Assigned task:
For this exercise, reproduce the entries below exactly, but only from the line containing "non-crystalline Ga₂O₃, Ga" through the line containing "Si (elemental silicon)", both included.

Dataset entries:
——————————

Simulation summary

Ge2Sb2SeSTe3 (space group Cm)
functional: DFT-PBEsol
remark: doubtful: the cell and its end members may not have kept one structure
alloy formation enthalpy from the Cm parent compounds Ge2Sb2Se2Te3 and Ge2Sb2S2Te3: -0.176 meV/atom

According to DFT (PBE), Sr$_2$TiRuO$_6$ (space group P4/mmm, no. 123) (-0.75% (001) biaxial strain) has a density of states within about 0.2 eV of the Fermi energy of 0.401 states/eV per atom, a strain energy E$_s$ of 1.738 meV per atom and an average of the two in-plane principal stresses (tension taken as positive) of -2.616 GPa.
At the DFT (r2SCAN) level, Mg4S3Te (space group P3m1) (remark: without LO-TO splitting) shows a highest phonon wavenumber at q = 0 (without LO–TO splitting) of 394 cm-1.
According to hybrid DFT (HSE06), Li$_2$MnTa$_3$O$_8$ (space group R3m, no. 160) has a maximum local spin moment of 4.415 μ_B.
According to hybrid DFT (HSE06), LaCrO3 (space group Pnma) (spins alternating (010) planes) has a magnetic moment of 0.0 μB/atom.
At the DFT (r2SCAN) level, LaHg$_2$ (space group P6/mmm, no. 191) shows an atomic volume of 27 A^3/atom. When it is measured, the volume is 25.83 Å³/atom (diffraction).
At the MACE-MPA-0 (machine-learned potential) level, Sr$_2$TiNbO$_6$ (space group P4/mmm, no. 123) (+2.25% (001) biaxial strain) shows an atomic volume of 13 A^3/atom.
According to HSE03, Y$_4$AlGaN$_6$ (space group Cm, no. 8) has a calculated energy gap of 2.6 eV.
At the DFT (r2SCAN) level, HfZrMoNb2N5 (space group Imm2) (remark: doubtful: it includes the strain energy of another functional's geometry) shows an E$_f$ of -1.3 eV/atom.
According to Stillinger-Weber (force field), wurtzite CdTe (space group P63mc) (+1% biaxial strain in the (0001) plane, other dimensions held) has a frequency of the lowest Γ-point optical mode (negative values denote imaginary frequencies) of 53.17 cm-1.
According to DFT (r2SCAN), Pd$_4$GeSi (space group P-6, no. 174) (-0.75% (0001) biaxial strain) has a density of states within about 0.4 eV of the Fermi energy of 0.209 states/eV per atom, a strain energy E$_s$ of 0.815 meV per atom and an average of the two in-plane principal stresses (tension taken as positive) of -1.113 GPa.
At the PBE+D3(BJ) level, TaSbCl (space group P3m1) shows a density of states within about 0.2 eV of the Fermi energy of 0.427 states/eV per atom and a mean Fermi velocity ⟨v$_F$⟩ of 5.299 10⁵ m/s.
According to PET-OMAD-S (machine-learned potential), Ge$_3$Si$_3$N$_8$ (space group Cc, no. 9) (+2% (100) biaxial strain) has a strain energy E$_s$ of 10.38 meV per atom and an average of the two in-plane principal stresses (tension taken as positive) of 7.180 GPa.
At the MACE-MPA-0 (machine-learned potential) level, La3TiBi2O9 (space group Cmmm) shows a frequency of the lowest Γ-point optical mode (negative values denote imaginary frequencies) of -232.4 cm-1.
At the r²SCAN+rVV10 level, In3Al4NAs6 (space group R3m) (remark: doubtful: it includes the strain energy of another functional's geometry) shows an E$_f$ of -0.3 eV/atom.
At the DFT (PBEsol) level, YSc$_2$InN$_4$ (space group I4/mmm, no. 139) (uniaxial [110] strain of -2.4%, laterally clamped) shows a calculated smallest direct gap of 0.539 eV.
At the DFT (PBEsol) level, HfZr$_7$N$_8$ (space group C2/m, no. 12) shows a calculated energy gap of 0.0 eV.
According to HSE06@PBE, PAsO$_4$ (space group Pnma, no. 62) (-3% (100) biaxial strain) has a calculated energy gap of 6.6 eV.
According to SevenNet-l3i5 (machine-learned potential), Cs$_2$HfCl$_3$I$_3$ (space group R3m, no. 160) has an E$_f$ of -1.7 eV/atom.
At the revTPSS level, TiC (space group P63mc) shows an atomic volume of 12 A^3/atom. In experiments on TiC (Fm-3m), the volume is 10.13 Å³/atom (diffraction).
According to AM05, a free-standing 2D crystal of HfTaSSe$_3$ has an electron work function of 4.9 eV.
According to MACE-MPA-0 (machine-learned potential), Pt$_2$GeSi (space group P4/mmm, no. 123) has a single-crystal elastic constant C11 of 120.2 GPa, a single-crystal elastic constant C12 of 142.9 GPa, a single-crystal elastic constant C13 of 115.0 GPa, a single-crystal elastic constant C33 of 147.6 GPa and a single-crystal elastic constant C44 of -23.55 GPa.
At the SevenNet-l3i5 (machine-learned potential) level, rutile CoF$_2$ (+0.8% (001) biaxial strain) shows an atomic volume of 12 A^3/atom. In the lab, unstrained CoF2 (P42/mnm) shows a volume of 11.69 Å³/atom (diffraction).
At the PET-OMAD-S (machine-learned potential) level, SrAu$_2$ (space group P6/mmm, no. 191) (-1% (0001) biaxial strain) shows a strain energy E$_s$ of 2.407 meV per atom and an average of the two in-plane principal stresses (tension taken as positive) of -1.608 GPa.
At the GFN1-xTB (tight binding) level, SnGe$_2$Si$_2$ (space group R3m, no. 160) (remark: without LO-TO splitting) shows a highest phonon wavenumber at q = 0 (without LO–TO splitting) of 402 cm-1.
With TASK, we obtain for the (100) surface of CaMgSi2P4 (I-4) (9.5 Å film) an electron affinity of 4.40 eV. With DFT-r2SCAN, we obtain for trigonal Zn₂MgSSe₂(11-20) (P3m1, trigonal) (film thickness 4.0 Å) a computed band gap of 3.12 eV. With DFT-HSE06, we obtain for Ni at the Cd position in chalcopyrite cadmium tin phosphide (I-42d, tetragonal) (with 10% nickel) a computed gap between filled and empty levels of 0.477 eV. With r2SCAN+rVV10, we obtain for tetragonal ZrRa₂O₄(001) (I4/mmm, tetragonal) (film thickness 13.8 Å) a surface energy of 0.60 J/m². With DFT (LDA), we obtain for tetragonal Ru₃Ti₅ (P4/mmm, tetragonal) (remark: doubtful: it includes the strain energy of another functional's geometry) a formation energy of -0.60 eV per atom. Calculations on monoclinic ordered SbGaS₀.₅Te₂Se₀.₅ (Cm, monoclinic) with r2SCAN+D3(BJ) (remark: doubtful: the cell and its end members may not have kept one structure) yield an energy of mixing from Sb2Ga2SSe5 and Sb2Ga2STe5 in the Cm structure of 6.466 meV/atom. Experiment gives bulk CaF2 (Fm-3m) a smallest direct gap of 12.1 eV (far-UV reflectance). With DFT-HSE06, we obtain for alpha-calcium fluoride(311) (film thickness 11.4 Å) a computed smallest direct gap of 7.572 eV. With DFT-r2SCAN, we obtain for a neutral vacancy on the Si sublattice (next to 3 Cu and 3 Ni) in trigonal CuNi₃Ca₂Si₂ (P3m1, trigonal) (32-atom supercell, referenced to the pure elements) a formation energy of 3.20 eV. Calculations on tetragonal AgRhMg₆(100) (I4/mmm, tetragonal) (film thickness 6.8 Å) with sX-LDA (remark: doubtful: it includes the strain energy of another functional's geometry) yield a surface energy of 0.96 J/m². With HSE12s, we obtain for tetragonal Pt₃Rh(100) (I4/mmm, tetragonal) (film thickness 9.7 Å) a work function of 5.69 eV. Calculations on a neutral vacancy on the S sublattice (site 2 of 4) in triclinic AuAsS₄ (P-1, triclinic) (36-atom supercell, referenced to the pure elements) with r2SCAN+D3(BJ) yield a formation energy of 1.22 eV. With DFT-r2SCAN, we obtain for trigonal Ti₄Mg₂CN (P-3m1, trigonal) a computed band gap of 0.00 eV. Calculations on a neutral vacancy on the Zn sublattice (site 3 of 8) in trigonal ordered ZnS₀.₁₂₅Se₀.₈₇₅ (P3m1, trigonal) (48 atoms/cell) with DFT-HSE06 (remark: doubtful: the moment doesn't fit the electron count, so bands are partly filled on this k-mesh) yield a computed widest gap near the Fermi level of 1.733 eV, a computed gap between filled and empty levels of 0.000 eV, a net spin moment of the cell of 0.502 μB and a largest spin moment on one atom of 0.095 μB. Calculations on orthorhombic Mg₂CaAsP (Cmmm, orthorhombic) with DFT (LDA) yield a computed band gap of 0.27 eV. Calculations on tetragonal GaIr₂LaGe(100) (P4/nmm, tetragonal) (film thickness 10.5 Å) with HISS yield a density of states within about 0.2 eV of the Fermi level of 0.414 states/eV per atom. Calculations on trigonal AlFe₂ (P-3m1, trigonal) with DFT-PBEsol yield a bulk modulus of 170 GPa. With DFT-r2SCAN, we obtain for Zr substituting for Sc (site 2 of 2) in Sc2Ga2AlN5 (R3m) (1 in 8) a lattice constant a of 3.059 Å, a lattice constant c of 37.06 Å, a mean distance from the doped site to its 6 nearest neighbours of 2.208 Å and a change in volume per atom of 0.561 %. With MN12-L, we obtain for tetragonal Al₃Ag₅ (I4mm, tetragonal) a density of states within about 0.4 eV of the Fermi level of 0.242 states/eV per atom. With CAM-B3LYP, we obtain for orthorhombic ordered Cd₀.₂₅Hg₀.₇₅S (Amm2, orthorhombic) a computed band gap of 3.36 eV. Calculations on a sheet of Mo3S2Se4 with r2SCAN+D3(BJ)-ATM (remark: doubtful) yield an ionization energy of 5.51 eV. Calculations on HfZr2NbN4 (P4/mmm) with DFT-PBEsol yield an elastic constant C33 of 604.0 GPa, an elastic constant C44 of 115.2 GPa, a Poisson's ratio (Hill average) of 0.260, a longitudinal speed of sound in a polycrystal of 7.335 km/s, a transverse speed of sound in a polycrystal of 4.177 km/s and an elastic Debye temperature of 614.5 K. Calculations on tetragonal AlRh₂Mo(110) (P4/mmm, tetragonal) (film thickness 7.9 Å) with vdW-DF-cx yield a density of states within about 0.2 eV of the Fermi level of 0.853 states/eV per atom. Calculations on neutral O in an interstitial position in monoclinic IrCs₃F₆ (C2/m, monoclinic) (30 atoms/cell) with DFT-HSE06 (remark: doubtful: differences from other cells or methods may come from unequal k-meshes, smearings or other settings) yield a largest spin moment on one atom of 0.764 μB. Calculations on rhombohedral Ga₄CuNi₂Y(11-20) (R-3m, rhombohedral) (film thickness 6.1 Å) with DFT-r2SCAN yield a density of states within about 0.2 eV of the Fermi level of 0.409 states/eV per atom. Calculations on monoclinic ordered Ga₀.₅Al₀.₅N (Cm, monoclinic) with HSE06@PBE yield a computed band gap of 4.27 eV. With MACE-MPA-0 (machine-learned potential), we obtain for cubic Ag₃SbO₄ (P-43n, cubic) a Poisson's ratio (Hill average) of 0.444, a longitudinal speed of sound in a polycrystal of 3.557 km/s, a transverse speed of sound in a polycrystal of 1.129 km/s and an elastic Debye temperature of 151.9 K. With DFT-PBEsol, we obtain for a neutral vacancy on the As sublattice (site 1 of 4) in rhombohedral Ga₄BAs₄Sb (R3m, rhombohedral) (40-atom supercell, referenced to the pure elements) a formation energy of 1.34 eV. Calculations on triclinic InZn₃Mg₆Ca₄ (P1, triclinic) with DFT-r2SCAN yield a volume of 25.0 Å³ per atom. Calculations on a neutral vacancy on the Te sublattice in trigonal LuLiTe₂ (P-3m1, trigonal) (36 atoms/cell) with PBEsol+D3(BJ) (remark: doubtful: the moment doesn't fit the electron count, so bands are partly filled on this k-mesh) yield a net spin moment of the cell of 0.955 μB and a largest spin moment on one atom of 0.220 μB. With DFT-HSE06, we obtain for In substituting for Sr in scheelite-type SrMoO4 (I41/a) (1 in 4) a computed widest gap near the Fermi level of 2.900 eV, a computed gap between filled and empty levels of 0.747 eV, a net spin moment of the cell of 1 μB and a largest spin moment on one atom of 0.472 μB. With r2SCAN+D3(BJ)-ATM, we obtain for Nb at the W position (next to 8 V and 6 W) in tetragonal W₃V₂Ta (P4/mmm, tetragonal) (1 in every 12 substituted) a density of states within about 0.4 eV of the Fermi level of 0.860 states/eV per atom. With r2SCAN+rVV10, we obtain for monoclinic AgRb₂Cl₇ (C2/m, monoclinic) a formation energy of -1.20 eV per atom.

compound & case & theory & remark & result \\
\hline
InGaZnO$_{4}$ (amorphous) & O atom (bonded to 1 In, 1 Ga and 2 Zn; 3.82 Å from the defect) at interstitial H (charge -1; as a hydroxyl; nearest metals In at 2.4 Å, Zn at 2.5 Å, Ga at 2.6 Å, Zn at 2.9 Å and In at 3.0 Å) & HSE06 on r2SCAN geometries & such values missed their lab check; a learned potential made the glass; the structure isn't a minimum in HSE06; it may ionize in a larger cell; metals trap two of the electrons, and in HSE06 such forms are almost never as stable as charge +1 & ¹⁷O quadrupole coupling C_Q (eQV_zz/h) 3.09 MHz \\
In$_{2}$O$_{3}$ (amorphous) & O atom (bonded to 4 In at 2.05 to 2.30 Å), pristine structure from quench run 1 & HSE06 on r2SCAN geometries & such values missed their lab check; a learned potential made the glass & ¹⁷O quadrupole coupling C_Q (eQV_zz/h) 2.32 MHz \\
amorphous phase of In-Ga-Zn-O with 4:1:1 cation stoichiometry & O atom (bonded to 2 In, 1 Ga and 1 Zn; 3.49 Å from the defect) at an O vacancy (charge +2; the missing O was bonded to 3 In and 1 Zn; nearest metals In at 2.3 Å, In at 2.4 Å, In at 2.4 Å, Zn at 2.7 Å and Ga at 3.6 Å) & LAK on r2SCAN geometries & such values missed their lab check; a learned potential made the glass; includes a lasting rearrangement of the glass & ¹⁷O quadrupole coupling C_Q (eQV_zz/h) 1.17 MHz \\
amorphous phase of In-Ga-Zn-O with 3:1:1 cation stoichiometry & O atom (bonded to 4 In; 3.06 Å from the defect) at an O vacancy (charge +2; the missing O was bonded to 1 In and 2 Ga; nearest metals Ga at 2.0 Å, In at 2.1 Å, Ga at 2.3 Å, Zn at 2.7 Å and In at 3.4 Å) & LAK on r2SCAN geometries & such values missed their lab check; a learned potential made the glass & ¹⁷O quadrupole coupling C_Q (eQV_zz/h) 1.57 MHz \\
amorphous phase of In-Ga-Zn-O with 2:1:1 cation stoichiometry & O atom (bonded to 2 In and 1 Ga; 3.50 Å from the defect) at an O vacancy (charge 0; the missing O was bonded to 3 In and 1 Zn; nearest metals Zn at 1.7 Å, In at 1.8 Å, In at 2.2 Å, In at 2.6 Å and Zn at 3.5 Å) & HSE06 on r2SCAN geometries & such values missed their lab check; a learned potential made the glass & ¹⁷O quadrupole coupling C_Q (eQV_zz/h) 4.88 MHz \\
amorphous phase of In-Ga-Zn-O with 1:3:2 cation stoichiometry & O atom (bonded to 1 In, 1 Ga and 1 Zn; 2.86 Å from the defect) at interstitial H (charge +1; as a hydroxyl; nearest metals Zn at 2.4 Å, Zn at 2.5 Å, In at 2.6 Å, Ga at 2.6 Å and In at 2.7 Å) & LAK on r2SCAN geometries & such values missed their lab check; a learned potential made the glass & ¹⁷O quadrupole coupling C_Q (eQV_zz/h) 5.00 MHz \\
amorphous phase of In-Ga-Zn-O with 1:1:2 cation stoichiometry & O atom (bonded to 2 Ga and 1 Zn at 1.81 to 2.03 Å), pristine structure from quench run 1 & HSE06 on r2SCAN geometries & such values missed their lab check; a learned potential made the glass & ¹⁷O quadrupole coupling C_Q (eQV_zz/h) 5.64 MHz \\
amorphous In-Ga-Zn oxide (In:Ga:Zn = 3:1:2) & O atom (bonded to 1 In, 1 Ga and 1 Zn at 1.87 to 2.09 Å), defect-free, quenched sample 5 & r²SCAN & such values missed their lab check; a learned potential made the glass & ¹⁷O quadrupole coupling C_Q (eQV_zz/h) 3.79 MHz; asymmetry parameter of the nuclear quadrupole interaction 0.34 \\
amorphous phase of In-Ga-Zn-O with 4:2:3 cation stoichiometry & O atom (bonded to 1 In, 1 Ga and 1 Zn; 2.63 Å from the defect) at an O vacancy holding one H (charge +1; as H on metal; the missing O was bonded to 3 In; nearest metals In at 2.0 Å, In at 2.2 Å, In at 2.2 Å, Ga at 3.0 Å and Zn at 3.1 Å) & HSE06 on r2SCAN geometries & such values missed their lab check; a learned potential made the glass; the sign means little, as η is near 1 & ¹⁷O quadrupole coupling C_Q (eQV_zz/h) -5.63 MHz \\
amorphous In-Ga-Zn oxide (In:Ga:Zn = 3:2:1) & O atom (bonded to 3 In and 1 Ga at 1.92 to 2.32 Å), defect-free, quenched sample 1 & r2SCAN with semicore states & such values missed their lab check; a learned potential made the glass & ¹⁷O quadrupole coupling C_Q (eQV_zz/h) -1.71 MHz \\
amorphous oxide of In and Ga in the atomic ratio 1:1 & O atom (bonded to 1 In and 2 Ga; 3.17 Å from the defect) at an O vacancy (charge +2; the missing O was bonded to 2 In and 1 Ga; nearest metals In at 2.1 Å, Ga at 2.5 Å, In at 2.6 Å, In at 3.2 Å and In at 3.3 Å) & HSE06 on r2SCAN geometries & such values missed their lab check; a learned potential made the glass; includes a lasting rearrangement of the glass & ¹⁷O quadrupole coupling C_Q (eQV_zz/h) 5.83 MHz \\
amorphous phase of In-Ga-Zn-O with 5:1:3 cation stoichiometry & O atom (bonded to 3 In and 1 Zn; 3.23 Å from the defect) at interstitial H (charge -1; as H on metal; nearest metals In at 1.8 Å, Zn at 1.9 Å, In at 2.7 Å, Zn at 2.8 Å and Zn at 3.6 Å) & HSE06 on r2SCAN geometries & such values missed their lab check; a learned potential made the glass; usually not the lowest form at this charge & ¹⁷O quadrupole coupling C_Q (eQV_zz/h) 1.87 MHz \\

Calculated properties

hydroxylated wurtzite ZnO(10-10), with 3.0 terminal OH, 3.0 bridging OH and 3.0 H2O per nm², reaction O-H* + TiCl4 → O-TiCl3* + HCl (first ligand exchange), 1.34 nm² cell by HSE06-D3(BJ)//r2SCAN+rVV10 (remark: r2SCAN+rVV10 missed its lab check on barriers; a lower path may exist; other bonds change too) => activation barrier relative to the adsorbed state 0.94 eV, TS energy vs. separated reactants -0.75 eV, energy barrier of the reverse surface reaction, from adsorbed products 0.80 eV, overall kinetic barrier for reaction and desorption (largest cumulative climb between any state and a later one) 0.94 eV
Al vacancy on Al-terminated D019 Al3Y(10-11), ideal cut, lowest-energy termination by r2SCAN + transition-state theory with r2SCAN vibrations (remark: this method missed its lab check on pure metals' adatoms; uses lower magnetic states in which it wasn't relaxed; this ideal face wouldn't be stable in equilibrium) => decimal logarithm of the defect diffusivity in cm²/s for surface migration along [010] at 300 °C -14.4, log₁₀ δD (surface mass transport, cm³/s, 100 °C, along [010], stoichiometric) -32.4, log₁₀ δD (surface mass transport, cm³/s, 300 °C, along [010], stoichiometric) -23.9, log₁₀ δD (surface mass transport, cm³/s, 400 °C, along [010], stoichiometric) -21.5
gaseous MoO2Cl2⁺, doublet, cation of: dichlorodioxomolybdenum by ωB97X-D3(BJ) => zero point energy (ZPE) 0.233 eV, lowest normal-mode frequency (harmonic) 133 cm^-1, highest normal-mode frequency (harmonic) 1071 cm^-1
non-crystalline Ga₂O₃, Ga atom (bonded to 4 O; 3.58 Å from the defect) at an O vacancy holding one H (charge +1; as H on metal; the missing O was bonded to 4 Ga; nearest metals Ga at 1.8 Å, Ga at 2.1 Å, Ga at 2.2 Å, Ga at 2.3 Å and Ga at 3.4 Å) by r²SCAN (remark: not checked against measurements; a learned potential made the glass; without the cell's charged background, about 0.2 eV higher per unit of positive charge; with the core hole its sign may differ) => Ga 1s binding energy shift in the initial-state approximation, relative to the Ga mean in the pristine film 0.31 eV, initial-state Ga 1s core-level binding energy shift relative to the same atom in the defect-free structure 0.05 eV
Si (elemental silicon) [P6₃/mmc], growth-type intrinsic stacking fault (I1) on (0001), repeated every 48 Å by HSE06 on r2SCAN geometries (remark: a shift away from the gap comes only from the repetition) => theoretical band-gap shrinkage -0.014 eV, valence band edge shift with respect to the perfect crystal -0.014 eV, conduction band minimum relative to that of the pristine bulk 0.000 eV
amorphous TiO2 with 4.1 OH per nm², MoCl5 adsorbed on a full inhibitor layer of acetic acid (bound by AcOH + OH* → C2H3O2* + H2O; 4.1 per nm²), 1.46 nm² cell by transition-state theory on rev-vdW-DF2//r2SCAN+rVV10 (remark: not checked against measurements; one patch of a glass that a learned potential made; with estimated vibrations) => Ea(molecular desorption, 400 °C) in the Arrhenius rate law 0.84 eV, log10 k_des (k_des in s⁻¹) for desorption of the intact molecule at 250 °C 10.2, log10 k_des (k_des in s⁻¹) for desorption of the intact molecule at 400 °C 12.0, log10 k_des (k_des in s⁻¹) for desorption of the intact molecule at 550 °C 13.2
amorphous silicon oxycarbide with 9% C and no H (modelled as Si42C10O64), reaction Si-O + H2 → Si-H + H-O of one molecule with one Si-O bond, at one 1.63 Å bond picked as typical, with the attacked Si bonded to 4 O, and the leaving O to 2 Si at an angle of 134° to the bond by PBE0-D3(BJ) on r2SCAN+rVV10 geometries (remark: not checked against measurements; the glass is a bond-switching model) => energy of the pre-reaction complex relative to the gas-phase molecule and the bare glass 0.06 eV
α-quartz SiO2 [P3221], Sc on Si's site, charge 0, spin 1/2, about C1 symmetry, nucleus: Si with 4 O at 1.59 to 1.63 Å, 4.18 Å from the atom with the most spin by PBEsol on HSE06 geometries (remark: HSE06, which gave the structure, may spread the hole too far; the isotropic part lacks core polarization) => ²⁹Si isotropic hyperfine coupling constant 7.09 MHz, A_dip(²⁹Si) (A∥ = A_iso + 2A_dip) -0.56 MHz
polar orthorhombic (Pca21) Hf0.5Zr0.5O2 with La on 6.25% of the cation sites and compensating vacancies on 1.56% of the O sites, (001) film at +1% biaxial strain, one quasi-random Hf15Zr15La2O63 cell, uniform polarization reversal through the tetragonal structure by LDA (remark: not checked against measurements; the tetragonal structure is no minimum here, so the path may pass by others) => ferroelectric switching barrier 56.0 meV per formula unit, E_reversed − E_initial (dopants fixed in place) 36.3 meV per formula unit, spontaneous polarization Ps (half the switched charge along c) 46.5 μC/cm2
TiAl [P4/mmm], slip by 1/2[1-10] on (111), under 2% compressive biaxial strain in the plane by LDA on r2SCAN geometries (remark: not checked against measurements) => γus (normal and lateral relaxation) 574 mJ/m²
a-Si₃N₄ with 4.3 NH₂/nm² and 4.3 NH/nm², RuO4 adsorbed on a full inhibitor layer of butanal (bound by butanal → C4H8O*; 0.9 per nm²), 1.16 nm² cell, gas at 10 Pa by transition-state theory on rev-vdW-DF2//r2SCAN+rVV10 (remark: not checked against measurements; one patch of a glass that a learned potential made; the slab has a lower form; with estimated vibrations) => log10(θ) at adsorption-desorption equilibrium for the intact molecule, 250 °C, reactions ignored -6.3
MoSi₂(112) surface reaction (CH₃)₃CN* → CH₃C(CH₂)(CH₃)N* + H* (tetragonal structure, Si-terminated slab, 16.9 at./nm² of preadsorbed Si), 1.24 nm² cell by rev-vdW-DF2 (remark: not checked against measurements; the surface itself rearranges; the layer rearranges into a lower form than its reference; the layer has a lower arrangement that the search missed) => ΔrE for separately adsorbed species -0.61 eV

——————————

Task solution:
non-crystalline Ga₂O₃, Ga atom (bonded to 4 O; 3.58 Å from the defect) at an O vacancy holding one H (charge +1; as H on metal; the missing O was bonded to 4 Ga; nearest metals Ga at 1.8 Å, Ga at 2.1 Å, Ga at 2.2 Å, Ga at 2.3 Å and Ga at 3.4 Å) by r²SCAN (remark: not checked against measurements; a learned potential made the glass; without the cell's charged background, about 0.2 eV higher per unit of positive charge; with the core hole its sign may differ) => Ga 1s binding energy shift in the initial-state approximation, relative to the Ga mean in the pristine film 0.31 eV, initial-state Ga 1s core-level binding energy shift relative to the same atom in the defect-free structure 0.05 eV
Si (elemental silicon) [P6₃/mmc], growth-type intrinsic stacking fault (I1) on (0001), repeated every 48 Å by HSE06 on r2SCAN geometries (remark: a shift away from the gap comes only from the repetition) => theoretical band-gap shrinkage -0.014 eV, valence band edge shift with respect to the perfect crystal -0.014 eV, conduction band minimum relative to that of the pristine bulk 0.000 eV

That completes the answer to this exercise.